> **Assignment**
According to the passage on the slasher film Madman, what does Betsy head out to search for?

> **Text passage**
########################################

Oh, Betsy! Do leave us...
Sure, one of the kids that populates the "retreat for gifted children" in this micro-budgeted New York slasher flick from 1981 begs for Betsy not to leave them as she heads out to search for the bodies of her missing fellow camp counselors. But you won't miss her. With her straight blonde locks and her eyes popping out of her flat face, Betsy sometimes seems like the twisted offspring from a threesome rutting between Veronica Lake, Buster Keaton and Don Knotts... but that's not why I want to see her leave.
You see, Betsy represents that which I despise: the worrywart who worries so much "about the children" that she ruins everyone's good time. If she makes it through Madman alive -- and I am betting she doesn't -- surely Betsy will become one of those mothers that slaps stickers on record albums, puts helmets on bicyclists and kneepads on skateboarders, and starts counting acts of violence in prime-time television shows. She will picket for censorship as long as it doesn't shut her up too, and she will demand warning labels on every toy for even the slightest reason. She will try to do away with grades which place children at different levels of achievement, and she will eventually make sure every child is rewarded equally, whether they deserve the praise, ribbon or trophy or not.
She will eventually evolve into one of those Worry Moms who will call the FBI every time that someone of non-Caucasian descent wanders into the neighborhood or just dares to whisper to someone else of their own race. Betsy, you have to go. Your America might seem safer to you thanks to your efforts, while my America -- the one that is about personal freedom and the one that is supposed to give every one of any background or origin a fair shake at life, liberty and the pursuit of happiness -- my America has been smothered by your type.

########################################

> **Dataset entries**

H 6.214 6.841 8.535
C 5.144 2 8.553
C 8.304 4.423 8.612
H 4.699 1.054 8.896
C 0.213 4.394 8.872
H 8.117 3.413 9.001
C 4.171 6.65 8.969
H 5.784 8.683 9.031
C 2.521 3.435 9.057
C 3 6.01 9.093
C 0.993 3.143 9.327
C 5.731 4.291 9.642
H 7.798 8.288 9.65
H 6.705 3.836 9.748
C 10.572 9.813 9.667
C 4.946 2.98 9.833
C 8.404 5.307 9.816
C 0.712 6.877 9.829
H 8.565 10.646 9.844
H 2.637 8.728 9.856
C 5.259 8.748 9.985
H 4.646 9.656 9.95
C 0.117 5.388 10.065
C 3.462 3.151 10.211
C 2.188 6.66 10.207
C 4.374 7.532 10.155
H 0.708 10.072 10.324

A cell of the film with one added H2O (96 C, 56 H and 1 O atoms), relaxed in r2SCAN+rVV10:
153
Lattice="10.7473 0.3536 -0.4012 0.3643 10.5451 0.0131 -0.4098 0.0125 10.3852" pbc="T T T"
C 3.871 3.192 -0.118
H 1.177 2.833 0.031
C 9.96 5.787 -0.041
C 3.358 7.873 0.167
C 0.4 7.973 0.218
C 9.743 10.319 0.194
C 6.38 5.48 0.272
C 7.695 5.796 0.268
H 3.512 2.301 0.399
H 5.809 2.455 0.354
C 8.058 8.306 0.395
H 3.278 10.05 0.383
O 2.642 0.416 0.538
H 1.192 4.945 0.485
H 10.515 1.581 0.593
H 3.845 4.024 0.599
H 2.598 5.991 0.765
C 10.279 8.057 0.78
C 6.642 8.726 0.793
C 5.436 6.561 0.899
C 9.692 1.01 1.044
H 8.815 1.671 1.014
C 9.236 9.098 1.016
C 8.251 6.919 1.063
C 9.766 6.705 1.152
H 3.211 8.224 1.197
H 6.659 9.707 1.287
H 2.183 0.368 1.4
H 4.624 6.063 1.438
C 6.173 7.601 1.794
H 4.179 1.298 2.242
C 7.493 7.091 2.32
C 9.981 0.773 2.549
C 10.291 6.271 2.499
C 8.862 9.315 2.457
H 3.517 3.663 2.745
H 1.542 1.894 2.773
H 0.353 5.191 2.837
H 4.86 9.066 2.795
H 7.397 6.172 2.909
H 9.819 1.745 3.031
C 5.508 8.215 3.04
H 5.811 2.789 3.17
H 10.575 3.85 3.24
C 8.012 8.223 3.187
C 9.314 10.365 3.164
C 0.689 0.075 3.34
C 1.724 0.939 3.281
C 4.353 1.21 3.319
H 4.435 5.773 3.373
H 5.075 0.397 3.456
H 8.031 3.775 3.494
H 7.763 1.993 3.594
H 4.892 7.505 3.601
C 4.976 2.515 3.828
C 3.931 3.642 3.761
C 9.981 6.689 3.758
C 6.711 8.646 3.861
H 1.203 9.661 3.857
C 4.64 4.932 4.022
C 3.03 0.875 4.069
H 1.846 3.319 4.159
C 10.068 3.907 4.193
C 9.035 7.745 4.183
C 8.722 3.892 4.319
C 8.625 10.705 4.442
C 7.667 1.355 4.455
H 3.463 10.41 4.516
C 2.767 3.304 4.752
C 10.676 6.132 4.928
C 5.554 5.002 4.99
C 6.795 9.182 5.071
H 6.14 5.908 5.158
C 2.923 1.868 5.28
C 5.439 2.443 5.291
H 2.239 5.26 5.288
C 9.178 8.486 5.311
H 0.799 1.445 5.431
C 10.638 4.611 5.405
C 8.182 9.63 5.513
C 6.737 1.633 5.561
C 8.339 4.174 5.692
H 5.932 9.371 5.707
H 6.359 0.66 5.812
C 2.465 4.344 5.844
H 0.423 8.823 5.802
C 5.725 3.849 5.925
C 10.54 8.465 5.974
C 1.678 1.484 6.082
C 4.26 1.81 6.11
H 4.453 0.744 6.303
C 0.287 6.687 6.25
H 10.073 10.779 6.336
C 9.459 4.542 6.364
H 1.808 0.478 6.52
C 7.158 3.764 6.538
C 1.196 3.938 6.601
H 3.647 5.832 6.748
C 7.364 2.244 6.916
C 3.443 4.789 6.977
H 5.257 6.631 7.139
C 8.187 10.069 7.058
C 1.492 2.487 7.173
C 4.749 4.014 7.179
H 7.384 5.725 7.26
C 9.52 10.84 7.282
C 8.855 1.809 7.356
C 4.228 2.564 7.475
C 0.759 6.267 7.498
C 10.723 8.755 7.479
H 8.274 9.092 7.546
C 9.823 2.696 7.692
C 7.149 4.74 7.69
C 9.612 4.227 7.839
C 1.15 4.897 7.815
C 7.049 10.737 7.847
C 6.46 1.525 7.956
C 2.801 2.445 8.026
C 5.691 4.795 8.222
C 5.338 6.29 8.178
C 10.347 9.862 8.178
C 0.528 2.089 8.34
C 2.59 4.814 8.324
C 0.547 7.207 8.445
H 6.421 10.061 8.408
H 2.763 1.432 8.46
H 0.738 1.051 8.62
C 5.133 1.998 8.612
H 6.203 6.828 8.573
C 8.297 4.413 8.656
C 0.203 4.382 8.92
H 4.686 1.057 8.963
H 8.108 3.404 9.046
C 4.159 6.627 9.008
C 2.513 3.437 9.109
C 2.99 5.991 9.133
H 5.801 8.625 9.066
C 0.985 3.137 9.382
C 5.734 4.284 9.684
H 7.799 8.27 9.695
C 10.539 9.799 9.702
H 6.707 3.83 9.789
H 2.622 8.651 9.832
C 4.939 2.99 9.885
C 8.397 5.297 9.861
C 0.7 6.864 9.872
H 4.672 9.635 9.938
H 8.531 10.63 9.895
C 5.262 8.715 10.01
C 0.107 5.377 10.111
C 2.178 6.633 10.247
C 4.37 7.507 10.192
H 0.664 10.072 10.338

A cell of the film with one added H2O (96 C, 56 H and 1 O atoms), relaxed in r2SCAN+rVV10:
153
Lattice="10.7473 0.3536 -0.4012 0.3643 10.5451 0.0131 -0.4098 0.0125 10.3852" pbc="T T T"
C 9.977 5.848 -0.092
H 1.192 2.887 -0.024
C 3.377 7.962 0.127
C 9.781 10.385 0.144
C 6.391 5.545 0.226
C 7.708 5.86 0.216
C 0.427 8.033 0.173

########################################

> **Worked solution**
The bodies of her missing fellow camp counselors.